__Try it__:
Answer these from the forum thread on storing small objects in S3.
1. How much does uploading the 10M objects cost?
2. How often are new versions uploaded?
3. At what size range does the reply say S3 is optimal?

__Selected text__:
━━━━━━━━━━
-1

I store many (>10M) small objects in S3. Each object is rather small (~5KB). While the storage costs are acceptable, I realised that request costs are becoming very high. Uploading the 10M objects costs 50$, which is a bit expensive.

Is there a way to upload new data more cost-effectively? I'm open to using other services as well. The usage is roughly: upload new versions once a year, download potentially once a month.

I found this question when researching, but it is from 10 years ago, so I was wondering if something changed.

Rizhiy
  • 775
  • 1
  • 9
  • 31

1 Answers1

1

The average size 5kb is rather small for S3. You'll face latency, performance, and cost issues down the road. Consider either of 2 solutions:

  • Consolidate data into bigger chunks (S3 is optimal at hundreds of megabytes range). You can keep publishing with small packets of data, but regularly aggregate them into bigger objects used later.
  • Use a different storage engine which suits your needs better. Consider DynamoDB, Cassandra, Couchbase, or even PostgreSQL, MySQL, depends on your requirements. 10M*5kb=50GB which is tiny, you can store it even in Redis if you don't need persistence.
━━━━━━━━━━
__Material provided__:
At the ωB97X-D3(BJ) level, gaseous Al(CH3)I2 shows a net dipole moment of 1.76 D. At the scalar-relativistic r²SCAN level, an isolated neutral Ga–Ge atom pair (most stable electronic state found, plus sign indicates excess positive charge on the Ge side) shows an electric dipole moment at an internuclear distance of 0.6 Å of 0.08 D, an electric dipole moment at an internuclear distance of 0.7 Å of 0.16 D, an electric dipole moment at an internuclear distance of 0.8 Å of 0.06 D, an electric dipole moment at an internuclear distance of 0.9 Å of -0.11 D, an electric dipole moment at an internuclear distance of 1 Å of -0.20 D and an electric dipole moment at an internuclear distance of 1.1 Å of -0.04 D. According to scalar-relativistic r²SCAN, an isolated neutral Rb–Mo atom pair (most stable electronic state found, plus sign indicates excess positive charge on the Mo side) has an electric dipole moment at an internuclear distance of 2.4 Å of -5.53 D, an electric dipole moment at an internuclear distance of 2.6 Å of -5.17 D, an electric dipole moment at an internuclear distance of 2.8 Å of -4.94 D and an electric dipole moment at an internuclear distance of 3 Å of -4.81 D. According to scalar-relativistic r²SCAN, an isolated neutral Rb–Zr atom pair (most stable electronic state found, plus sign indicates excess positive charge on the Zr side) has an electric dipole moment at an internuclear distance of 0.3 Å of -1.15 D, an electric dipole moment at an internuclear distance of 0.35 Å of -0.60 D, an electric dipole moment at an internuclear distance of 0.4 Å of -0.69 D, an electric dipole moment at an internuclear distance of 0.45 Å of 0.01 D, an electric dipole moment at an internuclear distance of 0.5 Å of -0.66 D and an electric dipole moment at an internuclear distance of 0.6 Å of -0.84 D. According to ωB97M-V without VV10//ωB97X-D3(BJ), gaseous HfF4(AsH3) (name: (arsine)tetrafluorohafnium) has a net dipole moment of 4.26 D. At the scalar-relativistic r²SCAN level, an isolated neutral Cu–Ga atom pair (most stable electronic state found, plus sign indicates excess positive charge on the Ga side) shows an electric dipole moment at an internuclear distance of 1.2 Å of 0.47 D, an electric dipole moment at an internuclear distance of 1.3 Å of 0.32 D, an electric dipole moment at an internuclear distance of 1.4 Å of 0.46 D, an electric dipole moment at an internuclear distance of 1.5 Å of 0.28 D, an electric dipole moment at an internuclear distance of 1.6 Å of 0.15 D and an electric dipole moment at an internuclear distance of 1.8 Å of 0.07 D. At the scalar-relativistic r²SCAN level, an isolated pair of neutral V and Cd atoms (lowest electronic state found, positive if the Cd end is positive) shows an electric dipole moment at an internuclear distance of 0.25 Å of -0.19 D, an electric dipole moment at an internuclear distance of 0.3 Å of 1.37 D, an electric dipole moment at an internuclear distance of 0.35 Å of 1.52 D, an electric dipole moment at an internuclear distance of 0.4 Å of 1.57 D, an electric dipole moment at an internuclear distance of 0.45 Å of 1.68 D and an electric dipole moment at an internuclear distance of 0.5 Å of 1.36 D. According to ωB97M-V without VV10//ωB97X-D3(BJ), gaseous Fe(CO)4(PH3) (name: tetracarbonyl(phosphine)iron) has a net dipole moment of 3.19 D. According to PBE0-D3(BJ), gaseous BBr3(PH3) has a permanent electric dipole moment of 5.25 D, an energy of the highest occupied molecular orbital of -7.57 eV, a calculated H-L gap of 6.78 eV, a ZPE of 90.0 kJ/mol, a standard absolute molar entropy, 298 K of 384 J/(mol K) and a harmonic vibrational frequency of the most intense IR band of 703 cm⁻¹. According to PBE0-D3(BJ), gaseous CuCp(PH3) has a permanent electric dipole moment of 3.59 D, an energy of the highest occupied molecular orbital of -5.73 eV, a calculated H-L gap of 5.16 eV, a ZPE of 290.3 kJ/mol, a standard absolute molar entropy, 298 K of 363 J/(mol K) and a harmonic vibrational frequency of the most intense IR band of 1027 cm⁻¹. According to PBE0-D3(BJ), gaseous MoCl has a permanent electric dipole moment of 4.49 D, an energy of the highest occupied molecular orbital of -6.09 eV, a calculated H-L gap of 3.47 eV, a ZPE of 2.2 kJ/mol, a standard absolute molar entropy, 298 K of 259 J/(mol K) and a harmonic vibrational frequency of the most intense IR band of 373 cm⁻¹. At the scalar-relativistic r²SCAN level, an isolated pair of neutral Zn and I atoms (lowest electronic state found, positive if the I end is positive) shows an electric dipole moment at an internuclear distance of 0.7 Å of 0.64 D, an electric dipole moment at an internuclear distance of 0.8 Å of 0.36 D, an electric dipole moment at an internuclear distance of 0.9 Å of 0.69 D, an electric dipole moment at an internuclear distance of 1 Å of 1.33 D, an electric dipole moment at an internuclear distance of 1.1 Å of 1.56 D and an electric dipole moment at an internuclear distance of 1.2 Å of 1.50 D. At the PBE0-D3(BJ) level, gaseous YI shows a permanent electric dipole moment of 3.21 D, an energy of the highest occupied molecular orbital of -4.81 eV, a calculated H-L gap of 2.76 eV, a ZPE of 1.3 kJ/mol, a standard absolute molar entropy, 298 K of 263 J/(mol K) and a harmonic vibrational frequency of the most intense IR band of 210 cm⁻¹. According to scalar-relativistic r²SCAN, an isolated neutral Si–Pb atom pair (most stable electronic state found, plus sign indicates excess positive charge on the Pb side) has an electric dipole moment at an internuclear distance of 1.2 Å of 0.40 D, an electric dipole moment at an internuclear distance of 1.3 Å of 0.48 D, an electric dipole moment at an internuclear distance of 1.4 Å of 0.57 D, an electric dipole moment at an internuclear distance of 1.5 Å of 0.65 D, an electric dipole moment at an internuclear distance of 1.6 Å of 0.73 D and an electric dipole moment at an internuclear distance of 1.8 Å of 0.86 D. According to ωB97M-V without VV10//ωB97X-D3(BJ), gaseous MoF4(OH) (name: tetrafluoro(hydroxo)molybdenum) has a net dipole moment of 1.43 D. At the PBE0-D3(BJ) level, gaseous V(NiPr2)4 shows a permanent electric dipole moment of 0.33 D, an energy of the highest occupied molecular orbital of -5.48 eV, a calculated H-L gap of 4.69 eV, a ZPE of 2057.7 kJ/mol, a standard absolute molar entropy, 298 K of 927 J/(mol K) and a harmonic vibrational frequency of the most intense IR band of 3051 cm⁻¹. According to scalar-relativistic r²SCAN, an isolated pair of neutral Mn and W atoms (lowest electronic state found, positive if the W end is positive) has an electric dipole moment at an internuclear distance of 0.3 Å of 0.00 D, an electric dipole moment at an internuclear distance of 0.35 Å of 1.10 D, an electric dipole moment at an internuclear distance of 0.4 Å of -1.71 D, an electric dipole moment at an internuclear distance of 0.45 Å of 0.38 D, an electric dipole moment at an internuclear distance of 0.5 Å of 0.41 D and an electric dipole moment at an internuclear distance of 0.6 Å of 0.22 D. At the PBE0-D3(BJ) level, gaseous SiHBr3 shows a molecular dipole of 0.62 D, a HOMO level of -8.55 eV, a calculated H-L gap of 7.35 eV, a zero-point energy of 32.9 kJ/mol and a S⦵ at 298 K of 348 J/(mol K). According to PBE0-D3(BJ), gaseous LaCp2(SMe) has a permanent electric dipole moment of 2.14 D, an energy of the highest occupied molecular orbital of -5.97 eV, a calculated H-L gap of 4.48 eV, a ZPE of 538.1 kJ/mol, a standard absolute molar entropy, 298 K of 517 J/(mol K) and a harmonic vibrational frequency of the most intense IR band of 788 cm⁻¹. According to scalar-relativistic r²SCAN, an isolated pair of neutral In and Tl atoms (lowest electronic state found, positive if the Tl end is positive) has an electric dipole moment at an internuclear distance of 0.4 Å of -1.04 D, an electric dipole moment at an internuclear distance of 0.45 Å of 3.19 D, an electric dipole moment at an internuclear distance of 0.5 Å of 2.80 D, an electric dipole moment at an internuclear distance of 0.6 Å of 0.58 D, an electric dipole moment at an internuclear distance of 0.7 Å of -0.34 D and an electric dipole moment at an internuclear distance of 0.8 Å of -0.72 D. At the PBE0-D3(BJ) level, gaseous Zr(OMe)4(NCMe) (NCMe: acetonitrile) shows a permanent electric dipole moment of 7.31 D, an energy of the highest occupied molecular orbital of -6.83 eV, a calculated H-L gap of 6.11 eV, a ZPE of 554.4 kJ/mol, a standard absolute molar entropy, 298 K of 643 J/(mol K) and a harmonic vibrational frequency of the most intense IR band of 1212 cm⁻¹. At the ωB97X-D3(BJ) level, gaseous Rh(CH2CHCHCH2)(CH3) shows a net dipole moment of 1.62 D. According to ωB97X-D3(BJ), gaseous RuO3(NHSi(OSiH3)3)(OH) (remark: a species has a lower, rearranged form) has a net dipole moment of 1.10 D. At the ωB97M-V without VV10//ωB97X-D3(BJ) level, gaseous HfF3(NH2) (name: amidotrifluorohafnium) shows a net dipole moment of 2.39 D.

Computed values

At the LDA level, the (110) surface of Co (Fm-3m) (8.6 Å film) shows a magnetic moment of 1.65 μ_B/atom. At the GGA-PBEsol level, a (110)-oriented surface of PdPt2Ni (Pmmm) (8.9 Å film) shows a magnetic moment of 0.42 μ_B/atom. At the GGA-PBE level, a (010)-oriented surface of VGeSn (Fdd2) (11.2 Å film) shows a magnetic moment of 0.23 μ_B/atom. At the GGA-PBEsol level, a (001)-oriented surface of CoPd (C2/m) (8.7 Å film) shows a magnetic moment of 1.15 μ_B/atom. At the GGA-PBEsol level, a (110)-oriented surface of MoFePt2 (P4/mmm) (7.7 Å film) shows a magnetic moment of 0.79 μ_B/atom. According to WC, a (100) film of TiSi (about 7 Å thick, with V for the outermost Ti) has a magnetic moment of 0.05 μ_B/atom. According to WC, a (11-20)-oriented surface of RhCo (P-6m2) (8.0 Å film) has a magnetic moment of 1.31 μ_B/atom. According to rev-vdW-DF2, CoNiBr4 (P2/m) has a magnetic moment of 0.81 μ_B/atom.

Simulation summary

a-InGaZnO4 (cooling rate 270 K/ps), In atom (neighbours O at 2.09, 2.16, 2.21, 2.24 and 2.25 Å; H at 1.97 Å; nearest metal In at 3.19 Å; 1.97 Å from the defect) at an O vacancy holding one H (charge 0; as H on metal; the missing O was bonded to 2 In and 1 Ga; nearest metals In at 2.0 Å, Zn at 2.2 Å, Zn at 2.6 Å, Zn at 2.7 Å and Ga at 2.9 Å)
functional: LAK on r²SCAN geometries
remark: a learned potential made the glass; it may ionize in a larger cell
s-channel spin population in the atom's projector augmented-wave sphere: 0.001 electrons
p contribution to the atom's net spin in its projector augmented-wave (PAW) sphere: 0.003 electrons
local d spin magnetization in the PAW sphere: 0.002 electrons

gas-phase dissociation CF3CF=CH2⁺ → CF3CCH2⁺ + F, parent molecule: 2,3,3,3-tetrafluoropropene
functional: ωB97M-V//ωB97X-D3(BJ)
remark: not checked against measurements
ΔE_diss(0 K): 3.80 eV

wurtzite AlN alloyed with Ca at 4.17% of the metal sites and O at 4.17% of the non-metal sites, stress-free, one quasi-random Al46Ca2N46O2 cell
functional: r²SCAN+rVV10
mean Born effective charge of oxygen at right angles to the c axis: -2.18 e
average Born effective charge of O along the c axis: -2.46 e

sphalerite-type ZnS(110) with a 2:1 mix of molecular and dissociated (SH + H) H2S, totaling one molecule per surface Zn, band of the S-H stretch of SH2 bonded to Zn (the 6th highest in wavenumber of 6 such; one mode per cell), 1.2 nm² cell
functional: r²SCAN+rVV10
harmonic frequency ω: 2093 1/cm
fundamental frequency in the Morse oscillator model: 1879 1/cm
ω_harm (D in place of H): 1506 1/cm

First-principles data

With r2SCAN, we obtain for a Li-for-Zn substitution next to a Mg-for-Zn substitution in wurtzite zinc(II) oxide (P63mc, no. 186) (charge -1) a Bader charge of one O atom 1.2 Å from the defect center of -1.39 e, a Bader charge of one O atom 2.1 Å from the defect center of -1.30 e, a mean Bader charge on 2 O atoms at 2.6 Å from the defect centre of -1.36 e, a mean Bader charge on 2 Zn atoms at 2.7 Å from the defect centre of 1.26 e, a mean Bader charge on 2 Zn atoms at 2.8 Å from the defect centre of 1.26 e and a mean Bader charge on 2 O atoms at 3.1 Å from the defect centre of -1.29 e.
Calculations on an O atom (bonded to Ru, and to In of the surface) of intact adsorbed RuO4 on clean a-InGaZnO4 slab (coverage 0.86 per nm²) with r²SCAN on r²SCAN+rVV10 geometries (remark: one small patch, and a learned potential made the glass) yield a ground-state Bader charge of O of -0.77 e.
Calculations on an O atom (in C2H7HfO3Zn; bonded to H and Hf; accepting an H bond from O) of the adsorbed product of the step Hf-O-H* + ZnEt2 → Hf-O-ZnEt* + C2H6 (earlier: HfCl4 binds at O-H and loses Cl as HCl, then H2O replaces the grafted group's Cl with OH, releasing HCl (three times)) on α-cristobalite SiO2(101) with 4.9 Q³ silanols/nm² (coverage 0.61 per nm²) with r²SCAN on r²SCAN+rVV10 geometries (remark: the product may have lower forms) yield a ground-state Bader charge of O of -1.34 e, a net Bader charge of the core-ionized oxygen atom, core-hole charge included of -0.78 e and a Bader electrons gained by the adsorbate upon core-hole creation (overestimates the charge transfer) of 0.16.
Calculations on an In-for-Hf substitution in monoclinic hafnium dioxide (charge -1) with r2SCAN yield a mean Bader charge on 2 O atoms at 2.1 Å from the defect centre of -1.28 e, a mean Bader charge on 2 O atoms at 2.2 Å from the defect centre of -1.31 e, a mean Bader charge on 2 O atoms at 2.3 Å from the defect centre of -1.34 e, a Bader charge of one O atom 2.4 Å from the defect center of -1.34 e, a Bader charge of one Hf atom 3.3 Å from the defect center of 2.64 e and a mean Bader charge on 4 Hf atoms at 3.4 Å from the defect centre of 2.65 e.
━━━━━━━━━━
__Response area__:
1. 50$
2. Roughly once a year
3. Hundreds of megabytes